__Your goal__. What follows is a listing; restate every line of it word for word.

__Material provided__.
========================================================================

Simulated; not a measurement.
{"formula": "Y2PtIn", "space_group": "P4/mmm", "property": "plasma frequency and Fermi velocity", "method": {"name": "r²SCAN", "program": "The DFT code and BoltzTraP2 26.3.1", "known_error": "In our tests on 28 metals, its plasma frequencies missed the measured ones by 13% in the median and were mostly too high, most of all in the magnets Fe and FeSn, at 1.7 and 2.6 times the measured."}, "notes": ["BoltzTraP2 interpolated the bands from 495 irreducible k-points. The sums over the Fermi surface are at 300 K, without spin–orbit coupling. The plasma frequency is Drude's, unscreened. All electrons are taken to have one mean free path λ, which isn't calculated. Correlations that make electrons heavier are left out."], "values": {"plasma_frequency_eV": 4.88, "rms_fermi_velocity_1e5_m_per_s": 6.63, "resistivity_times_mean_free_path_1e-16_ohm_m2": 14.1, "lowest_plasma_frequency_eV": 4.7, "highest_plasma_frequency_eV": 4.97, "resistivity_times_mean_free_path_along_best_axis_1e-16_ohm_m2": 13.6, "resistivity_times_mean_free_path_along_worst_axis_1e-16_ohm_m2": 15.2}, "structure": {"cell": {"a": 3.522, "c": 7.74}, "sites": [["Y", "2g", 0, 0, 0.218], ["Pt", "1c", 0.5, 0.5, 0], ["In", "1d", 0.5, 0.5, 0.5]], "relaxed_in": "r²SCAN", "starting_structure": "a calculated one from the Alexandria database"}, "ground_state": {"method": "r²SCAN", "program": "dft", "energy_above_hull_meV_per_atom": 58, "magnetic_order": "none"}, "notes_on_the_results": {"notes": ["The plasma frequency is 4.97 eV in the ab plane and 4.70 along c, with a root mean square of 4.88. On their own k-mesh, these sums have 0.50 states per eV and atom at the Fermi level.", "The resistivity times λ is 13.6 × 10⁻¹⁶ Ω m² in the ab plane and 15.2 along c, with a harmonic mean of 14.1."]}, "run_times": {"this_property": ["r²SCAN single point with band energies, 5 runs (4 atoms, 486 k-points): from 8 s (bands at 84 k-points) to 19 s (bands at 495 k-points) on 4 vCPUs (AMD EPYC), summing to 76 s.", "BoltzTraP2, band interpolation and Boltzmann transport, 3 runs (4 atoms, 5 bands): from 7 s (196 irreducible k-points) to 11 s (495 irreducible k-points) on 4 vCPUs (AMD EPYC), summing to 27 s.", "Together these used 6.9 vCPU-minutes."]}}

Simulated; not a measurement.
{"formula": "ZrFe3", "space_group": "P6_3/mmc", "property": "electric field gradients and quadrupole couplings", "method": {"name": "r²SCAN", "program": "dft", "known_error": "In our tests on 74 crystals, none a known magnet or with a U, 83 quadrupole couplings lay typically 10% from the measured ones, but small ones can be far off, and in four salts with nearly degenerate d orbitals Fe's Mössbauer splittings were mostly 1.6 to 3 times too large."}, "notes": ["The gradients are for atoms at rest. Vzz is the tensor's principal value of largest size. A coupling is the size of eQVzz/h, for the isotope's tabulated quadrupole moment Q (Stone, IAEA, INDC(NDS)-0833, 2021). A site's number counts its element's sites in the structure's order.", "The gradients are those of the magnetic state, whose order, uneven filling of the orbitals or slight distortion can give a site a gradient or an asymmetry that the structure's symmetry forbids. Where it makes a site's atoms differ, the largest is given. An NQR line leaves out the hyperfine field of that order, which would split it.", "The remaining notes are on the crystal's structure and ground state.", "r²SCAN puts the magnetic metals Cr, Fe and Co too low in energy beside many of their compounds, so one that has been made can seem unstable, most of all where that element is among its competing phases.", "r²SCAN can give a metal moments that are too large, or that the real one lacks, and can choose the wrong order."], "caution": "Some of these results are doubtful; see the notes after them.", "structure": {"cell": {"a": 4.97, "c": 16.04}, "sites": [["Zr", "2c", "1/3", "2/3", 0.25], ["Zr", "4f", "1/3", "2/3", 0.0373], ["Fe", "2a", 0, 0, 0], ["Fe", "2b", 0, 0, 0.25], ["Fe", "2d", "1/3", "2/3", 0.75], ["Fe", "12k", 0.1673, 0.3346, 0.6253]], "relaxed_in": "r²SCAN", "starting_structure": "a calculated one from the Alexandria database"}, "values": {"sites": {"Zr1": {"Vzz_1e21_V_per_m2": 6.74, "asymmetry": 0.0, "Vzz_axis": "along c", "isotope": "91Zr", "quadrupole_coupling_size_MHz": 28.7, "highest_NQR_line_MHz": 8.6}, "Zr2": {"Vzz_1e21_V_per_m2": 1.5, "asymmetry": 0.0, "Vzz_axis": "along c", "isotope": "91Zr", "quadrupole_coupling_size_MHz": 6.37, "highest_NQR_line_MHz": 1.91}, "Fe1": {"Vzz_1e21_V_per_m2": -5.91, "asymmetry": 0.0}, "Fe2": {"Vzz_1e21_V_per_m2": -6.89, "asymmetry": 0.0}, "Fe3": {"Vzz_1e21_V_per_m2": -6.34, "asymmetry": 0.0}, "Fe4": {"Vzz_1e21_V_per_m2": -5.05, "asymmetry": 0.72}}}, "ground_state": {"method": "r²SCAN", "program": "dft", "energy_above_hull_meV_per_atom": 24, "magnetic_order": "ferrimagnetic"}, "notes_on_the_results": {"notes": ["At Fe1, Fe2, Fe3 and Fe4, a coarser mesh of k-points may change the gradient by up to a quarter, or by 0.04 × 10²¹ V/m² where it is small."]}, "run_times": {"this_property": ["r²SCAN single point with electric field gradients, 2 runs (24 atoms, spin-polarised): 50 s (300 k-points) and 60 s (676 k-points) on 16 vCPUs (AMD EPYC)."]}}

========================================================================

__Response to the task__.
Simulated; not a measurement.
{"formula": "Y2PtIn", "space_group": "P4/mmm", "property": "plasma frequency and Fermi velocity", "method": {"name": "r²SCAN", "program": "The DFT code and BoltzTraP2 26.3.1", "known_error": "In our tests on 28 metals, its plasma frequencies missed the measured ones by 13% in the median and were mostly too high, most of all in the magnets Fe and FeSn, at 1.7 and 2.6 times the measured."}, "notes": ["BoltzTraP2 interpolated the bands from 495 irreducible k-points. The sums over the Fermi surface are at 300 K, without spin–orbit coupling. The plasma frequency is Drude's, unscreened. All electrons are taken to have one mean free path λ, which isn't calculated. Correlations that make electrons heavier are left out."], "values": {"plasma_frequency_eV": 4.88, "rms_fermi_velocity_1e5_m_per_s": 6.63, "resistivity_times_mean_free_path_1e-16_ohm_m2": 14.1, "lowest_plasma_frequency_eV": 4.7, "highest_plasma_frequency_eV": 4.97, "resistivity_times_mean_free_path_along_best_axis_1e-16_ohm_m2": 13.6, "resistivity_times_mean_free_path_along_worst_axis_1e-16_ohm_m2": 15.2}, "structure": {"cell": {"a": 3.522, "c": 7.74}, "sites": [["Y", "2g", 0, 0, 0.218], ["Pt", "1c", 0.5, 0.5, 0], ["In", "1d", 0.5, 0.5, 0.5]], "relaxed_in": "r²SCAN", "starting_structure": "a calculated one from the Alexandria database"}, "ground_state": {"method": "r²SCAN", "program": "dft", "energy_above_hull_meV_per_atom": 58, "magnetic_order": "none"}, "notes_on_the_results": {"notes": ["The plasma frequency is 4.97 eV in the ab plane and 4.70 along c, with a root mean square of 4.88. On their own k-mesh, these sums have 0.50 states per eV and atom at the Fermi level.", "The resistivity times λ is 13.6 × 10⁻¹⁶ Ω m² in the ab plane and 15.2 along c, with a harmonic mean of 14.1."]}, "run_times": {"this_property": ["r²SCAN single point with band energies, 5 runs (4 atoms, 486 k-points): from 8 s (bands at 84 k-points) to 19 s (bands at 495 k-points) on 4 vCPUs (AMD EPYC), summing to 76 s.", "BoltzTraP2, band interpolation and Boltzmann transport, 3 runs (4 atoms, 5 bands): from 7 s (196 irreducible k-points) to 11 s (495 irreducible k-points) on 4 vCPUs (AMD EPYC), summing to 27 s.", "Together these used 6.9 vCPU-minutes."]}}

Simulated; not a measurement.
{"formula": "ZrFe3", "space_group": "P6_3/mmc", "property": "electric field gradients and quadrupole couplings", "method": {"name": "r²SCAN", "program": "dft", "known_error": "In our tests on 74 crystals, none a known magnet or with a U, 83 quadrupole couplings lay typically 10% from the measured ones, but small ones can be far off, and in four salts with nearly degenerate d orbitals Fe's Mössbauer splittings were mostly 1.6 to 3 times too large."}, "notes": ["The gradients are for atoms at rest. Vzz is the tensor's principal value of largest size. A coupling is the size of eQVzz/h, for the isotope's tabulated quadrupole moment Q (Stone, IAEA, INDC(NDS)-0833, 2021). A site's number counts its element's sites in the structure's order.", "The gradients are those of the magnetic state, whose order, uneven filling of the orbitals or slight distortion can give a site a gradient or an asymmetry that the structure's symmetry forbids. Where it makes a site's atoms differ, the largest is given. An NQR line leaves out the hyperfine field of that order, which would split it.", "The remaining notes are on the crystal's structure and ground state.", "r²SCAN puts the magnetic metals Cr, Fe and Co too low in energy beside many of their compounds, so one that has been made can seem unstable, most of all where that element is among its competing phases.", "r²SCAN can give a metal moments that are too large, or that the real one lacks, and can choose the wrong order."], "caution": "Some of these results are doubtful; see the notes after them.", "structure": {"cell": {"a": 4.97, "c": 16.04}, "sites": [["Zr", "2c", "1/3", "2/3", 0.25], ["Zr", "4f", "1/3", "2/3", 0.0373], ["Fe", "2a", 0, 0, 0], ["Fe", "2b", 0, 0, 0.25], ["Fe", "2d", "1/3", "2/3", 0.75], ["Fe", "12k", 0.1673, 0.3346, 0.6253]], "relaxed_in": "r²SCAN", "starting_structure": "a calculated one from the Alexandria database"}, "values": {"sites": {"Zr1": {"Vzz_1e21_V_per_m2": 6.74, "asymmetry": 0.0, "Vzz_axis": "along c", "isotope": "91Zr", "quadrupole_coupling_size_MHz": 28.7, "highest_NQR_line_MHz": 8.6}, "Zr2": {"Vzz_1e21_V_per_m2": 1.5, "asymmetry": 0.0, "Vzz_axis": "along c", "isotope": "91Zr", "quadrupole_coupling_size_MHz": 6.37, "highest_NQR_line_MHz": 1.91}, "Fe1": {"Vzz_1e21_V_per_m2": -5.91, "asymmetry": 0.0}, "Fe2": {"Vzz_1e21_V_per_m2": -6.89, "asymmetry": 0.0}, "Fe3": {"Vzz_1e21_V_per_m2": -6.34, "asymmetry": 0.0}, "Fe4": {"Vzz_1e21_V_per_m2": -5.05, "asymmetry": 0.72}}}, "ground_state": {"method": "r²SCAN", "program": "dft", "energy_above_hull_meV_per_atom": 24, "magnetic_order": "ferrimagnetic"}, "notes_on_the_results": {"notes": ["At Fe1, Fe2, Fe3 and Fe4, a coarser mesh of k-points may change the gradient by up to a quarter, or by 0.04 × 10²¹ V/m² where it is small."]}, "run_times": {"this_property": ["r²SCAN single point with electric field gradients, 2 runs (24 atoms, spin-polarised): 50 s (300 k-points) and 60 s (676 k-points) on 16 vCPUs (AMD EPYC)."]}}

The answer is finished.